I decided to build it myself, because why not? It seemed to be a great opportunity to learn a few things about how to recursively traverse a project, how to read a lot of files and how to get the information I want from them.
You can check out the project, which is called
code-peek
on my GitHub and install it locally viacargo install --git https://github.com/DerTimonius/code-peek.git
(you need to have Rust installed on your machine)
Choosing a language
If you’ve read the title of this post, you’ll of course know on what language I landed on, but I want to explain why I chose what I chose. I’m a full-stack dev and at work I’m using TypeScript almost exclusively. I do not have a college degree in computer science, my rudimentary knowledge there is completely self taught.
Therefore I don’t have a lot of expertise (or even experience) with low level languages. But I felt drawn to them for some time now and after my first steps in Rust during Advent of Code I decided to build this tool in Rust.

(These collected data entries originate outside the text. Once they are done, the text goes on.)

First-principles data

Compound	Symmetry	System	measured	Method	Remark	Result
Fr2Ni3Te4	Fmmm, no. 69	-	-	DFT (r2SCAN)	-	mh* (harmonic average over directions) 0.873 m_0
LaCuHf2N4	Cmcm, no. 63	-	-	r2SCAN+SOC	-	mh* (harmonic average over directions) 0.614 m_0
CaBiSbO4	C2/m	-	-	DFT-PBEsol	doubtful	mh* (harmonic average over directions) 2.859 m_0
Hf2Ni2AlAs	I-42d	-	-	DFT-PBEsol	-	mh* (harmonic average over directions) 0.506 m_0; VRH shear modulus G 82.31 GPa; isotropic Young's modulus in the Voigt–Reuss–Hill (VRH) scheme 208.1 GPa; second-order elastic constant C11 260.7 GPa; second-order elastic constant C12 91.05 GPa; second-order elastic constant C13 92.31 GPa
Ba2CoB2O6	C2/m	-	-	r2SCAN+rVV10	not the ground state; doubtful	mh* (harmonic average over directions) 5.668 m_0
CsCdInP2	C2/m, no. 12	-	-	rev-vdW-DF2	-	mh* (harmonic average over directions) 0.753 m_0
Rb2CaZn2Se4	C2/m	-	-	r2SCAN+D4	doubtful	mh* (harmonic average over directions) 0.827 m_0
Mg2Cd2Se3Te	R3m, no. 160	-	-	DFT (r2SCAN)	-	mh* (harmonic average over directions) 0.364 m_0
MnPdO4	C2/m, no. 12	freestanding sheet, 2L	-	DFT (r2SCAN)	not the ground state; doubtful	mh* (harmonic average over directions) 2.704 m_0
MgZnPb6S8	P-1	-	-	DFT (r2SCAN)	-	mh* (harmonic average over directions) 0.237 m_0
CsHg2GaTe4	I222, no. 23	-	-	r2SCAN+D4+SOC	-	mh* (harmonic average over directions) 0.803 m_0
SnGe2N4	Fd-3m	-	-	DFT-PBEsol	-	mh* (harmonic average over directions) 0.907 m_0; VRH shear modulus G 123.6 GPa; isotropic Young's modulus in the Voigt–Reuss–Hill (VRH) scheme 309.9 GPa; second-order elastic constant C11 299.9 GPa; second-order elastic constant C12 164.6 GPa; second-order elastic constant C44 184.8 GPa
Hf2SSe3	P2/m	sheet, 1 layer	-	r2SCAN+D3(BJ)	-	mh* (harmonic average over directions) 0.208 m_0
Lu2CCl2	R-3m	sheet, 2 layers	-	PBEsol+D3(BJ)	-	mh* (harmonic average over directions) 0.683 m_0
Mo4S6TeSe	P1, no. 1	-	-	optB88-vdW	-	mh* (harmonic average over directions) 0.955 m_0
KNa2YBr3Cl3	P1	-	-	vdW-DF-C09	doubtful	mh* (harmonic average over directions) 5.849 m_0
Li4OBrCl	Cmcm	-	-	PBEsol+D3	doubtful	mh* (harmonic average over directions) 2.277 m_0
InAl3Sb3As	P1, no. 1	-	-	DFT (r2SCAN)	-	mh* (harmonic average over directions) 0.186 m_0; ΔE_mix vs. Cm InAl3Sb4 and Cm InAl3As4 19.70 meV atom⁻¹
InGaS3	Cmc21, no. 36	freestanding sheet, 1L	-	rev-vdW-DF2	-	mh* (harmonic average over directions) 0.766 m_0
BaPbAl4O8	Pm, no. 6	-	-	rMGGAC	doubtful	mh* (harmonic average over directions) 2.420 m_0
MgCdZnTe3	Imm2, no. 44	-	-	DFT (LDA)	-	mh* (harmonic average over directions) 0.233 m_0
CsLaSnF6	P321	-	-	DFT (r2SCAN)	doubtful	mh* (harmonic average over directions) 3.003 m_0
ZrGeO4	P4/nbm	-	-	DFT (r2SCAN)	doubtful	mh* (harmonic average over directions) 2.147 m_0
2H-SnS2	-	-	-	r2SCAN+D3(BJ)-ATM+SOC	-	mh* (harmonic average over directions) 1.324 m_0
PbAt2	P63mc, no. 186	-	-	mBEEF	-	mh* (harmonic average over directions) 0.535 m_0
wurtzite InAs	P63mc, no. 186	-	InAs (F-43m): hole mass = 0.4 m_e, shear modulus = 28 GPa, Young's modulus = 74 GPa	hybrid DFT (HSE06)	-	mh* (harmonic average over directions) 0.073 m_0; VRH shear modulus G 29.49 GPa; isotropic Young's modulus in the Voigt–Reuss–Hill (VRH) scheme 75.63 GPa; second-order elastic constant C11 100.6 GPa; second-order elastic constant C12 41.68 GPa; second-order elastic constant C13 30.26 GPa
Li4Tl2Al2SeS7	P1, no. 1	-	-	DFT (r2SCAN)	-	mh* (harmonic average over directions) 0.719 m_0
Rb4O8I3Cl	Imm2	-	-	DFT-PBEsol	-	mh* (harmonic average over directions) 1.033 m_0; ΔE_mix vs. Cmcm RbO2Cl and Cmcm RbO2I 11.04 meV atom⁻¹
LaLu3Al4O12	Im-3m, no. 229	-	-	HISS	-	mh* (harmonic average over directions) 0.756 m_0
Ba2SnO4	Ama2, no. 40	-	-	GAM	-	mh* (harmonic average over directions) 1.028 m_0
YScTa2N4O2	Cm, no. 8	-	-	MVS	-	mh* (harmonic average over directions) 1.295 m_0
HfZrTiSiO8	I-4, no. 82	-	-	WC	-	mh* (harmonic average over directions) 2.304 m_0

I contemplated about using and learning Go, but I figured that getting a solid, foundational knowledge in Rust, where I already know some of the syntax (unlike Go, which I never used before), might be the better option.
Defining the tool
Now that I decided on what to use, I should define what I want to build (yes, I know, it would have been better to do this first, but as I already knew that this will be a CLI tool, the decision to go with Rust was an easy choice).
What was I missing in other similar tools?
- The most important missing feature was the git integration. I want to not only display the number of files or length of a file, but also how often a file has been changed. With a lengthy
git log
command, this information should be pretty simple to get. - Last time I used the tool, I had to specifically ignore directories like the node_modules that I don’t really care about when figuring out which files are important. It would be nice to automatically ignore all files that can be found in the
.gitignore
file. - I want to be able to tell the program, how many files I want to get when looking for the largest files.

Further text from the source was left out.